Solving the absolute value equation $2-3|x-1| = -4|x-1|+7$ $$2-3|x-1| = -4|x-1|+7$$
This is an example from my text book, and I do not understand how they got the answers.
Solution: (this is the solution in my textbook)
Isolate the absolute value of expression on one side
Add $4|x-1|$ to both sides $ \rightarrow 2+|x-1|=7$
Subtract $2$ from both sides $ \rightarrow |x-1|=5$
If the absolute value of an expression is equal to $5$, then the expression is equal to either $-5$ or $5$.
$$x-1= -5, \ x-1=5$$
$$\implies x= -4, \ \implies x= 6.$$
I don't understand where the $4|x-1|$ went or what happened to it.
 A: This is simply due to the fact that we can add or subtract anything to both sides of an equation and preserve the equality.

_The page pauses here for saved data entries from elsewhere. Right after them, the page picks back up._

r2SCAN predicts that TiRh3 intermetallic in Pm-3m (-3% uniaxial strain along [111]) has a density of states within about 0.2 eV of the Fermi energy of 0.840 states/eV per atom, a ⟨vF⟩ of 4.368 10⁵ m/s, a strain-induced change in total energy of 18.37 meV per atom and a σ (uniaxial, tension positive) of -14.25 GPa.
PBEsol gives Mg2Pt3Si (magnesium platinum silicide) in R-3m (on the lattice of Mg2Ni3Si) a computed band-gap energy of 0.00 eV.
LDA gives LiRhSe2 (lithium rhodium selenide) in P-3m1 (remark: doubtful: it includes the strain energy of another functional's geometry) an E_form of -0.76 eV/atom.
HISS predicts that AgAuSn4Bi6 in P1 has a density of states within about 0.4 eV of the Fermi energy of 0.119 states/eV per atom and a mixing enthalpy with respect to Cc AgSn2Bi3 and Cc AuSn2Bi3 of 0.712 meV per atom.
HSE06 predicts that Rb2HgTe in Fm-3m has a computed band-gap energy of 2.56 eV.
PBEsol gives C2Ti3V in P6_3/mmc a compression modulus of 171 GPa.
PBEsol predicts that PbSnS2 in R-3m (+1.5% biaxial strain in the (0001) plane) (remark: without LO-TO splitting) has a highest optical phonon frequency at Γ of 224 cm⁻¹.
PBEsol gives Se8Si2TaY in I-4m2 an average volume per atom of 24.6 Å³/atom.
PBEsol predicts that BaSr2CaZn intermetallic in P4/mmm has a lowest zone-center optical phonon frequency (negative if imaginary) of 26.25 cm⁻¹, a 300 K lattice-scattering resistivity in the basal plane of 100.1 uOhm cm, a ρc (phonon-limited, 300 K) of 91.30 uOhm cm, an EPC constant λ of 0.416 and an electron MFP at 300 K of 3.170 nm.
r2SCAN+rVV10 gives molybdenum diselenide (MoSe2) in P6_3mc (remark: without LO-TO splitting) a highest optical phonon frequency at Γ of 303 cm⁻¹. As measured, MoSe2 (bilayer, P63/mmc) has a highest zone-centre phonon of 354 cm⁻¹ (few layers, 2 layers, 4 K, near-resonant Raman).
r2SCAN predicts that AgCu2SbTe4 in I-42m (+1.5% biaxial strain in the (110) plane) has a strain perpendicular to the (110) plane of -1.251 %.
LDA+SOC gives MgYAu2Cd2 intermetallic in P-3m1 (+1.5% biaxial strain in the (0001) plane, other dimensions held) a density of states within about 0.2 eV of the Fermi energy of 0.495 states/eV per atom.
PBEsol predicts that RbLiCdS2 (rubidium lithium cadmium sulfide) in I-4m2 has a single-crystal elastic constant C13 of 13.68 GPa, a single-crystal elastic constant C33 of 43.38 GPa, a single-crystal elastic constant C44 of 8.38 GPa, a Poisson's ratio from the Hill-averaged bulk and shear moduli of 0.276, a polycrystalline P-wave velocity of 3.507 km/s and a transverse acoustic velocity vT in polycrystalline form of 1.952 km/s.
DD-r2SCANH+SOC predicts that Ba3Sc4O9 (barium scandium oxide) in R-3 has a computed band-gap energy of 5.88 eV.
HSE06 predicts that Y2Ga2AlN5 in R3m has a computed direct band gap of 2.686 eV.
vdW-DF-cx gives I2Sr2Te in P-3m1 (+2% biaxial strain in the (0001) plane) an average volume per atom of 41.9 Å³/atom.
r2SCAN+D3(BJ) predicts that LiS7Se in Cm has an E_form of -0.22 eV/atom.
PBEsol gives Zr2RuIn intermetallic in P4/mmm (remark: doubtful) a ⟨vF⟩ of 2.676 10⁵ m/s.
HSE06 gives PdZnAs (palladium zinc arsenide) in F-43m a computed band-gap energy of 0.00 eV.
HISS predicts that Cu2SnSb (copper tin antimonide) in R3m has a density of states within about 0.2 eV of the Fermi energy of 0.331 states/eV per atom and a ⟨vF⟩ of 10.99 10⁵ m/s.
r2SCAN predicts that CuGaHg2S2Se2 in P1 has an E_form of -0.44 eV/atom.
r2SCAN predicts that CdZn6S7 (cadmium zinc sulfide) in R3m has a lowest zone-center optical phonon frequency (negative if imaginary) of 31.70 cm⁻¹, a direction-averaged lattice contribution to the thermal conductivity at 300 K of 12.83 W m-1 K-1, a κL perpendicular to c at 300 K of 14.50 W m-1 K-1, a c-axis lattice thermal conductivity at 300 K of 9.496 W m-1 K-1 and an orientation-averaged phonon thermal conductivity at 300 K for isotopically pure material of 13.65 W m-1 K-1.
optB88-vdW gives ScGaN2 (scandium gallium nitride) in R3m an E_form of -1.18 eV/atom.
SG4 gives LiSr2BiO (lithium strontium bismuth oxide) in P4/mmm an average volume per atom of 23.5 Å³/atom.
optB88-vdW gives ZrMo2Se8 (zirconium molybdenum selenide) in P-3m1 (remark: doubtful: the gap is so narrow that the bands may be inverted) a conduction-band effective mass of 0.76 m₀.
PET-OMat-S (machine-learned potential) predicts that NiCu2 intermetallic in Cmcm (on the lattice of TiCu2) has a Γ-point frequency of the computational cell's topmost phonon branch of 168.3 cm⁻¹.
r2SCAN predicts that Ni2GaAl intermetallic in P4/mmm has an average volume per atom of 11.8 Å³/atom.
r2SCAN predicts that AuAg2 intermetallic in Immm (remark: without LO-TO splitting) has a highest optical phonon frequency at Γ of 138 cm⁻¹.
HISS gives AgZn2InO4 (silver zinc indium oxide) in I-42m a computed band-gap energy of 2.05 eV.
revPBE0 gives InAl2GaBAs5 in Cm a computed direct band gap of 2.128 eV.
HISS predicts that PtTe in P63/mmc has a density of states within about 0.2 eV of the Fermi energy of 0.447 states/eV per atom and a ⟨vF⟩ of 7.113 10⁵ m/s.
PBEsol predicts that MgZn2S3 in I-4m2 has a lowest zone-center optical phonon frequency (negative if imaginary) of 84.65 cm⁻¹, a direction-averaged lattice contribution to the thermal conductivity at 300 K of 15.87 W m-1 K-1, a κL perpendicular to c at 300 K of 17.64 W m-1 K-1 and an orientation-averaged phonon thermal conductivity at 300 K for isotopically pure material of 16.48 W m-1 K-1.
MnGaIn in Amm2
functional: AM05
calculated band gap: 0.00 eV

Nb3MoS7Se in R3m, neutral S vacancy (site 4 of 7), 36-atom cell, from the pure elements
functional: rVV10
defect formation energy: 2.44 eV

Ti3CuZn2 in P4/mmm, neutral interstitial H atom, 24-atom cell
functional: LDA
density of states within about 0.4 eV of the Fermi level: 1.075 states/eV per atom

Ga3Al2P4Sb in Cm
functional: r²SCAN+SOC
remark: doubtful: it includes the strain energy of another functional's geometry
energy of formation: -0.51 eV/atom

Ca4Y3ScTe8 in R-3m, neutral Sc self-interstitial, 32-atom cell
functional: PBEsol
density of states within about 0.4 eV of the Fermi level: 0.514 states/eV per atom

Mn2Fe3Pt2Ni3 in P4mm
functional: PBEsol
remark: not the ground state
net moment: 1.46 μB/atom

Hf3Zr2C2N3 in I4mm
functional: PBEsol
remark: without LO-TO splitting
top optical phonon: 593 cm-1

CaScZn4 in F-43m, substitutional Hf on the Sc site, 1 in 4
functional: HSE06
substitution energy: 1.00 eV

Rb4Au2O(010) surface in C2/m, 4.3 Å film
functional: r²SCAN+D3(BJ)
ionization energy: 2.29 eV

Ti2ZnN(10-10) surface in P6_3/mmc, 7.8 Å film
functional: r²SCAN
surface energy: 2.33 J/m2

Hf2Pt9Bi in P4/mmm, neutral Pt vacancy (site 1 of 4), 24-atom cell, from the pure elements
functional: SevenNet-l3i5 (machine-learned potential)
defect formation energy: 0.30 eV

Ag5In in R32, Ga substituting for In, 1 in 4
functional: r²SCAN
lattice constant a: 5.049 Å
lattice constant c: 14.44 Å
mean distance from the doped site to its 12 nearest neighbours: 2.890 Å
change in volume per atom: -1.297 %

MnPt8 in I4/mmm, neutral Mn-on-Pt antisite (next to 1 Mn and 11 Pt), 27-atom cell
functional: r²SCAN
density of states within about 0.4 eV of the Fermi level: 0.961 states/eV per atom
spin polarisation near the Fermi level: 20.89 %
largest spin moment on one atom: 4.140 μB

Mo4Cr5 in I4/mmm
functional: HSE06
density of states within about 0.2 eV of the Fermi level: 0.427 states/eV per atom

Sc3RhIn3Sn2 in P31m, neutral Rh-on-Sc antisite, 27-atom cell
functional: r²SCAN
mean outward shift of the defect site's first shell of neighbours: -0.009 Å
largest shift of a host atom: 0.237 Å

Ir(0001) surface in P6_3/mmc, 15.5 Å film
functional: r²SCAN+SOC
work function: 5.63 eV
lab value: Ir (Fm-3m): work function 5.67 eV (one particular crystal face)

AuCu2SbS4 in I-42m, substitutional Cd on the Au site, 1 in 4
functional: HSE06
calculated widest gap near the Fermi level: 0.811 eV
calculated gap between filled and empty levels: 0.000 eV

Cd6SSe2Te3 in Pmm2, neutral S self-interstitial, 24-atom cell, from the pure elements
functional: HSE06
defect formation energy: 0.86 eV

ordered Ba0.5Ca0.5(100) surface in P4/nmm, 11.7 Å film
functional: r²SCAN
work function: 2.47 eV

BeCdO2 in I-42d, substitutional N on the O site, 3.12% N
functional: HSE06
lattice constant a: 4.622 Å
lattice constant c: 7.785 Å
mean distance from the doped site to its 2 nearest neighbours: 1.719 Å
change in volume per atom: 0.400 %

ScAgV2O7 in C2, Nb substituting for V, 1 in 6
functional: WC
remark: doubtful: it includes the strain energy of another functional's geometry
substitution energy: -0.45 eV

TiMoC in R3m, (11-20) surface, 6.0 Å film
functional: HSE06
remark: doubtful: it includes the strain energy of another functional's geometry
surface energy: 3.29 J/m2

La4SbAs2Te in P2/m, neutral La vacancy (next to 3 As, 1 Sb and 2 Te), 32-atom cell
functional: r²SCAN+D3(BJ)
density of states within about 0.4 eV of the Fermi level: 0.166 states/eV per atom

CaMgSb in I4/mmm, (100) surface, 6.6 Å film
functional: LDA
density of states within about 0.2 eV of the Fermi level: 0.450 states/eV per atom

CsNaSe in P4/nmm, substitutional Cd on the Na site, 1 in 8
functional: MS-B86bl
remark: doubtful: it includes the strain energy of another functional's geometry
substitution energy: 2.01 eV

Fe5GaP in P4/mmm, substitutional Ni on the Fe site (12-fold site), 1 in 20
functional: PBEsol
density of states within about 0.4 eV of the Fermi level: 0.836 states/eV per atom
spin polarisation near the Fermi level: -61.90 %
net spin moment of the cell: 37.61 μB
largest spin moment on one atom: 2.356 μB

Ta4PtNi in P4/mcc
functional: PET-OMat-S (machine-learned potential)
lowest optical phonon at the zone centre (negative if imaginary): 81.66 cm⁻¹

Ca2Pd3Al4Ge in P-4m2
functional: GAM
remark: doubtful: it includes the strain energy of another functional's geometry
energy of formation: -0.17 eV/atom

Hf3Zr3AuSb2 in P-62m
functional: r²SCAN+SOC
remark: doubtful: it includes the strain energy of another functional's geometry
energy of formation: -0.66 eV/atom

YAu(100) surface in Cmcm, 7.4 Å film
functional: r²SCAN+SOC
density of states within about 0.2 eV of the Fermi level: 0.850 states/eV per atom

In4GaAl3Sb8 in Cm
functional: HSE06
remark: doubtful: it includes the strain energy of another functional's geometry
energy of formation: -0.24 eV/atom

YbCo2Si2 in Fmmm
functional: AM05
remark: 4f levels left out
calculated band gap: 0.00 eV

DFT results

ordered Hf0.5Zr0.5Se2 in P-3m1, #164, +2% equibiaxial strain in (0001)
functional: LDA
minimum optical phonon frequency ω_min at the Γ point (imaginary modes negative): 26.65 1/cm

CuPt-ordered GaP0.5As0.5, under uniaxial strain of -2% in the [11-20] direction
functional: PBE0@PBE
calculated smallest direct gap: 2.097 eV
measured: GaP0.5As0.5 (alloy, F-43m): smallest direct gap = 2.04 eV (polycrystal, 1e+17 carriers per cm³, 300 K, electroreflectance)

KLiS2 in P3m1
functional: HSE06@PBE
calculated smallest direct gap: 2.200 eV

wurtzite cadmium selenide
functional: PBE
single-crystal elastic constant C33: 73.34 GPa
single-crystal elastic constant C44: 12.72 GPa
Poisson's ratio (Voigt–Reuss–Hill average): 0.354
polycrystalline longitudinal sound velocity: 3.483 km s⁻¹
speed of sound (shear waves, polycrystal): 1.657 km s⁻¹
θD from elastic constants: 178.9 K
measured: C33 = 83.6 GPa (single crystal, 298 K), C44 = 13.17 GPa (single crystal, 298 K), Poisson's ratio = 0.38 (polycrystal, 295 K, from pulse-echo speeds of sound), longitudinal speed of sound = 3.57 km/s (single crystal, low temperature, resonant Brillouin scattering), transverse speed of sound = 1540 m/s (hexagonal, class 6mm, piezoelectrically stiffened shear mode v4D), Debye temperature = 180 K

YGaN2 in P3m1, #156
functional: HSEsol
calculated smallest direct gap: 2.443 eV

ordered KMg0.5Zn0.5H3 in Fm-3m, #225
functional: PBE
remark: doubtful: it includes the strain energy of another functional's geometry
formation energy from the elements: -0.13 eV per atom

PbAl2HfO6 in P4/mmm, #123, in the BaAl2HfO6 lattice
functional: rev-vdW-DF2
me*: 0.49 mₑ

ordered Na0.5Li0.5CuTe in P-3m1, #164
functional: WC
volume: 20.6 Å^3/atom

Li2AuCl3 in P-3m1, #164, in the In2AuCl3 lattice
functional: PBEsol
calculated Eg: 1.14 eV

NbMoN2 in P-3m1, +1.5% biaxial strain in the (0001) plane
functional: PBEsol
volume: 10.3 Å^3/atom

zinc-blende boron antimonide
functional: LDA
calculated smallest direct gap: 2.844 eV

BaZnAsF in P4/nmm, #129
functional: PBEsol
formation energy from the elements: -1.88 eV per atom

SrHfBi2Sb4 in P4/mmm, #123, under 4 GPa pressure
functional: revPBE
calculated Eg: 0.00 eV

lanthanum dititanate (La2Ti2O7) in Cmc2_1, #36
functional: LDA
directionally averaged hole effective mass (harmonic mean): 3.651 mₑ

TaNbMoP3 in Amm2, +1% uniaxial strain along [100]
functional: PBEsol
volume: 15.1 Å^3/atom

M-YTaO4 in C2/c
functional: MACE-MPA-0 (machine-learned potential)
volume: 12.7 Å^3/atom
measured: YTaO4 (P2/c): volume = 12.21 Å³/atom (diffraction)

NbMoSe4, freestanding sheet
functional: optB88-vdW
remark: doubtful: it includes the strain energy of another functional's geometry
formation energy from the elements: -0.66 eV per atom

WMo3 in P2/m
functional: SCAN
volume: 15.6 Å^3/atom

Pb2ZrTiO6 in P4mm, -3.6% biaxial strain in the (100) plane
functional: PBE
volume: 13.6 Å^3/atom

ordered Ge0.5Si2.5N4 in I-4, #82, under uniaxial strain of -1% in the [110] direction
functional: GFN1-xTB (tight binding)
volume: 10.6 Å^3/atom

copper(II) selenide (CuSe) in P4/nmm, #129, +1.6% equibiaxial strain in (001)
functional: PBE+D3(BJ)
remark: without LO-TO splitting
ω_max(Γ): 237 1/cm
measured: unstrained CuSe (hexagonal CuSe, P63/mmc): highest zone-centre phonon = 262 cm⁻¹ (powder, micro-Raman spectroscopy)

Li3Ru3PdO8 in R-3m, #166, in the Li3Fe3PdO8 lattice
functional: PBEsol
magnetic moment per atom: 0.20 μ_B/atom

Al3PAs2 in I-4m2, #119
functional: PBE+D3(BJ)
Hill shear modulus: 42.58 GPa
Hill-averaged Young's modulus: 108.1 GPa
single-crystal elastic constant C11: 144.0 GPa
single-crystal elastic constant C12: 31.73 GPa
single-crystal elastic constant C13: 59.17 GPa

PtCoGeSi in Pmc2_1, #26, under uniaxial strain of -1.5% in the [100] direction
functional: AM05
electronic DOS in a window of about ±0.2 eV centered on the Fermi energy: 0.285 states/eV per atom

monoclinic titanium monoxide
functional: PBEsol
calculated Eg: 0.00 eV

YAl2N3 in P-3m1, #164
functional: PBE
Hill shear modulus: 118.5 GPa
Hill-averaged Young's modulus: 297.1 GPa
single-crystal elastic constant C11: 374.8 GPa
single-crystal elastic constant C12: 130.7 GPa
single-crystal elastic constant C13: 80.07 GPa

perovskite yttrium chromite, -0.5% equibiaxial strain in (001)
functional: PBE
remark: not the ground state
volume: 11.1 Å^3/atom

WReO6 in Pmma, #51, +3% [100] uniaxial strain, lateral dimensions fixed
functional: PBEsol
⟨dNN⟩: 1.894 Å
shortest W–neighbor distance in the first coordination shell: 1.887 Å
longest W–neighbour distance in the first coordination sphere: 1.944 Å

ordered Hf0.25Zr0.25Ti0.5S2 in Cmm2, #35, +2% equibiaxial strain in (001)
functional: PBE
volume: 22.0 Å^3/atom

CaH2O2, sheet, +3% biaxial strain in its plane
functional: r2SCAN
conduction band minimum below the vacuum level: 0.81 eV

Cu5Hg in P3m1, #156
functional: PET-OMAD-S (machine-learned potential)
formation energy from the elements: 0.18 eV per atom

ZnSnO2 in P2_1/m, #11
functional: rev-vdW-DF2
volume: 15.4 Å^3/atom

| Compound | Space group | Case | Theory | Remark | Result |
|---|---|---|---|---|---|
| CoSb2O6 | P-31m | (10-11) surface, 9.4 Å film | DFT-r2SCAN | not the ground state | mean distance to the nearest neighbour 1.969 Å; distance between the film's outermost nuclei 8.765 Å; shortest distance between two atoms 1.903 Å |
| MnCo | P-3m1 | (10-10) surface, 6.3 Å film | DFT-PBEsol | doubtful | mean distance to the nearest neighbour 2.371 Å; distance between the film's outermost nuclei 4.884 Å; shortest distance between two atoms 2.331 Å |
| MgBiS₂Br | - | (100)-oriented film, ca. 13 Å thick, in the ordered crystal's own setting, outermost Bi sites occupied by Sb | DFT-PBEsol | - | mean distance to the nearest neighbour 2.527 Å; height between the outermost atoms 10.86 Å; distance from a replaced site to the nearest atom of the rest of the film 2.380 Å |
| K2PbSnAs2 | P3m1 | (11-20) surface, 6.3 Å film | DFT-HSE06 | - | mean distance to the nearest neighbour 2.851 Å; distance between the film's outermost nuclei 5.339 Å; shortest distance between two atoms 2.555 Å |
| monoclinic HfO₂ | - | (1 0 0) surface, 15.1 Å thick layer | DFT-HSE06 | - | mean distance to the nearest neighbour 2.046 Å; distance between the film's outermost nuclei 14.32 Å; shortest distance between two atoms 1.949 Å |
| Lu₂Zr₂O₇ | C2/m | (0 1 0) surface, 9.2 Å thick layer | DFT-HSE06 | - | mean distance to the nearest neighbour 2.002 Å; distance between the film's outermost nuclei 8.188 Å; shortest distance between two atoms 1.922 Å |
| Ti₅TaCo₆ | Cmmm | (0 1 0) surface, 6.3 Å thick layer | DFT-r2SCAN | doubtful | mean distance to the nearest neighbour 2.521 Å; distance between the film's outermost nuclei 4.406 Å; shortest distance between two atoms 2.431 Å |
| TiO2 | Pnma | (001) surface, 4.5 Å film | DFT-r2SCAN | - | mean distance to the nearest neighbour 1.855 Å; distance between the film's outermost nuclei 3.242 Å; shortest distance between two atoms 1.804 Å |
| NdTeCl | - | (001)-oriented film, about 8 Å thick, with selenium in place of the outermost tellurium | DFT-PBEsol | - | mean distance to the nearest neighbour 3.013 Å; height between the outermost atoms 5.462 Å; distance from a replaced site to the nearest atom of the rest of the film 3.227 Å |
| Rh₅Zn | - | (101)-oriented film, slab thickness ca. 10 Å, Miller indices {331} in the underlying cubic lattice, Co substitution at the outermost Rh positions | DFT-PBEsol | - | mean distance to the nearest neighbour 2.524 Å; height between the outermost atoms 9.063 Å; distance from a replaced site to the nearest atom of the rest of the film 2.416 Å |
| MoRhCo2 | P3m1 | (11-20) surface, 4.0 Å film | DFT-r2SCAN | - | mean distance to the nearest neighbour 2.417 Å; distance between the film's outermost nuclei 2.647 Å; shortest distance between two atoms 2.278 Å |
| Zr2TiZn3 | - | (101) film, about 12 Å thick ({310} on the underlying cubic axes), with Cu for the outermost Zn | DFT-PBEsol | - | mean distance to the nearest neighbour 2.737 Å; height between the outermost atoms 11.16 Å; distance from a replaced site to the nearest atom of the rest of the film 2.664 Å |
| Pt2Ag5 | - | (100) film, about 9 Å thick ({310} on the underlying cubic axes), with Li for the outermost Ag | DFT-PBEsol | - | mean distance to the nearest neighbour 2.706 Å; height between the outermost atoms 7.845 Å; distance from a replaced site to the nearest atom of the rest of the film 2.631 Å |
| SnSi₆C | Cm | (0 1 0) surface, 9.1 Å thick layer | DFT-r2SCAN | - | mean distance to the nearest neighbour 2.125 Å; distance between the film's outermost nuclei 8.230 Å; shortest distance between two atoms 1.785 Å |
| K₂CdGeO₄ | I-4 | (1 0 0) surface, 14.7 Å thick layer | DFT-r2SCAN | - | mean distance to the nearest neighbour 2.032 Å; distance between the film's outermost nuclei 13.44 Å; shortest distance between two atoms 1.707 Å |
| TiAl₂ | Pmmn | (0 1 0) surface, 9.4 Å thick layer | DFT-r2SCAN | - | mean distance to the nearest neighbour 2.760 Å; distance between the film's outermost nuclei 7.612 Å; shortest distance between two atoms 2.750 Å |
| FrCuAs | C2/m | (0 1 0) surface, 8.3 Å thick layer | DFT-r2SCAN | - | mean distance to the nearest neighbour 2.701 Å; distance between the film's outermost nuclei 6.660 Å; shortest distance between two atoms 2.217 Å |
| InSnI3 | C2/m | (110) surface, 17.2 Å film | DFT-HSE06 | - | mean distance to the nearest neighbour 3.045 Å; distance between the film's outermost nuclei 16.45 Å; shortest distance between two atoms 2.891 Å |
| Zr2NiCu | P21/m | (001) surface, 11.9 Å film | DFT-r2SCAN | - | mean distance to the nearest neighbour 2.569 Å; distance between the film's outermost nuclei 10.64 Å; shortest distance between two atoms 2.466 Å |
| BaSe₂S | P-42₁m | (1 0 0) surface, 3.5 Å thick layer | DFT-HSE06 | - | mean distance to the nearest neighbour 2.483 Å; distance between the film's outermost nuclei 2.339 Å; shortest distance between two atoms 2.233 Å |
| BiF2Cl | Cmcm | (001) surface, 14.3 Å film | DFT-HSE06 | - | mean distance to the nearest neighbour 2.437 Å; distance between the film's outermost nuclei 13.36 Å; shortest distance between two atoms 2.298 Å |
| AuCu₃In | Imma | (0 0 1) surface, 19.1 Å thick layer | DFT-r2SCAN | - | mean distance to the nearest neighbour 2.548 Å; distance between the film's outermost nuclei 17.48 Å; shortest distance between two atoms 2.430 Å |
| CdHg₃Te₄ | R3m | (11-20) surface, 4.6 Å thick layer | DFT-r2SCAN | - | mean distance to the nearest neighbour 2.760 Å; distance between the film's outermost nuclei 2.830 Å; shortest distance between two atoms 2.759 Å |
| Mn₃Co | I4/mmm | (1 0 0) surface, 6.9 Å thick layer | DFT-PBEsol | doubtful | mean distance to the nearest neighbour 2.341 Å; distance between the film's outermost nuclei 6.272 Å; shortest distance between two atoms 2.294 Å |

First-principles data

At the rev-vdW-DF2//r2SCAN+rVV10 level, the reaction H* + H* → H2(g) (recombinative desorption) at the two atoms of one dimer (Si-H and Si-H) on Si(001)-2x1:H containing one Sb atom in the subsurface position right below the reaction site (in-plane supercell area 2.36 nm²) (remark: not checked against measurements) shows an energy change of reaction, final state = separated products of 1.10 eV, a ΔE(ads. products), pre-desorption reaction energy of 1.07 eV and an E_des (product) of 0.03 eV.
According to rev-vdW-DF2, the reaction MoO2Cl2* → MoOCl2* + O* on Si-terminated tetragonal MoSi2(112) precovered with 12.1 O per nm² (1.24 nm² cell) (remark: this method puts whole depositions too far uphill; the surface itself rearranges; an adsorbed state may be short-lived; it may split as it lands; the layer rearranges into a higher form than its reference, and a lower one may exist; the layer has a lower arrangement that the search missed; may include a further rebuilding of the surface) has a ΔE_rxn (species adsorbed separately) of 1.00 eV.
According to optB88-vdW//rev-vdW-DF2, Ta(C₂H₅)F₄(a) → Ta(C₂H₄)F₄(a) + H(a) on the Al-terminated (110) face of Al₃Ta (remark: this method puts whole depositions too far uphill) has a ΔE_rxn (species adsorbed separately) of 0.32 eV.
According to r2SCAN+rVV10, the reaction C2H2(g) → C2H2* (addition to dangling bonds; one C atom bonds to each site) at an atom of a step's edge and the lower terrace's nearest (bare C and bare Si) on H-covered 4H-SiC(0001) with bilayer steps, apart from the reacting sites (in-plane supercell area 2.62 nm²) (remark: not checked against measurements) has a reaction energy relative to the separated reactants of -4.86 eV.
At the ωB97M-V//r2SCAN+rVV10 level, the reaction O-H* + Hf(NMe2)4 → O-Hf(NMe2)3* + HNMe2 (Hf(NMe2)4 = tetrakis(dimethylamido)hafnium) at a full inhibitor layer of butanal (bound by butanal + H* → C4H9O*; 3.0 per nm²), less one molecule per cell, on hydroxylated monoclinic ZrO₂ (1̄11) surface with a bridging OH density of 4.5 nm⁻² (in-plane cell area 1.33 nm²) (remark: not checked against measurements) shows a reaction energy to the adsorbed products, relative to the separated reactants of -2.44 eV.
According to r2SCAN+rVV10//rev-vdW-DF2, the reaction CO2* → CO* + O* on Mo(110) precovered with 10.7 O per nm² (1.12 nm² cell) (remark: not checked against measurements; the layer has a lower arrangement that the search missed) has a ΔE_rxn (species adsorbed separately) of -1.88 eV.
At the r2SCAN+rVV10//rev-vdW-DF2 level, (CH₃)₂NNH₂(a) → CH₃N(CH₃)NH(a) + H(a) on TiN(100)-N/Ti (remark: not checked against measurements) shows a ΔE_rxn (species adsorbed separately) of 0.08 eV.
According to r2SCAN+rVV10, the reaction HfCl4 → HfCl3* + Cl* at a full inhibitor layer of acetylacetone (enol) (bound by Hacac → C5H7O2* + ½ H2; 2.7 per nm²), less one molecule per cell, on bare cobalt(0001) (in-plane cell area 1.47 nm²) (remark: not checked against measurements) has a reaction energy to the adsorbed products, relative to the separated reactants of -1.88 eV.
According to HSE06-D3(BJ)//r2SCAN+rVV10, the reaction In(CH3)3(g) → In(CH3)2* + CH3* (dissociative adsorption; In(CH3)2 goes to the P atom and CH3 to the Ga atom) at the two atoms of one dimer (bare Ga and bare P) on clean GaP(001) with the (2×4) mixed-dimer reconstruction (in-plane supercell area 2.36 nm²) (remark: not checked against measurements) has a reaction energy relative to the separated reactants of -1.74 eV.
According to RPBE//rev-vdW-DF2, the dissociation of adsorbed acac into adsorbed CH₃C(O)CC(CH₃)O and H on Ir(111) (acac: acetylacetonate) (remark: not checked against measurements) has a ΔE_rxn (species adsorbed separately) of -0.46 eV.
At the rev-vdW-DF2//r2SCAN+rVV10 level, the reaction MoO2Cl2 → MoO2Cl* + Cl* at a full inhibitor layer of acetic acid (bound by AcOH → C2H3O2* + ½ H2; 7.4 per nm²), less one molecule per cell, on bare W(110) (1.48 nm² cell) (remark: not checked against measurements; a product has no bond to the surface, and might desorb; the inhibitors move aside, over an unknown barrier) shows a reaction energy to the adsorbed products, relative to the separated reactants of 0.49 eV.
At the rev-vdW-DF2 level, the reaction SiF* → F* + Si* on Si/Ti-terminated C54-TiSi2(131) (axes a < b < c) (remark: not checked against measurements) shows a ΔE_rxn (species adsorbed separately) of -0.88 eV.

Maybe this will help you understand it
\begin{align}
2-\color{red}{3|x-1|} &= \color{red}{-4|x-1|}+7 \\
2-\color{red}{3|x-1|} + \underbrace{\color{blue}{4|x-1|}}_{\text{Added}} &= \color{red}{-4|x-1|}+7+ \underbrace{\color{blue}{4|x-1|}}_{\text{Added}}\\
2+(\color{blue}{4}-\color{red}{3})|x-1| &= (\color{blue}{4}-\color{red}{4})|x-1| + 7\\
2+1\cdot|x-1|&= 0\cdot|x-1|+7\\
2+|x-1| &= 7\\
2-\color{blue}{2}+|x-1| &= 7-\color{blue}{2}\\
|x-1| &= 5.
\end{align}
I hope it makes sense now.
A: Let $y = |x-1|$.
Now your problem becomes:
$$2 - 3y = -4y + 7$$
Perhaps in this more recognizable guise, you can solve for $y$ to find:
$$y = 5$$
Returning to $y = |x-1|$, we now have: 
$$|x-1| = 5$$
Note that this will happen in two cases.


*

*If $x-1 = 5$, for then $|x-1| = |5| = 5$.

*If $x-1 = -5$, for then $|x-1| = |-5| = 5$.
In the former case, you find $x = 6$; in the latter, $x = -4$.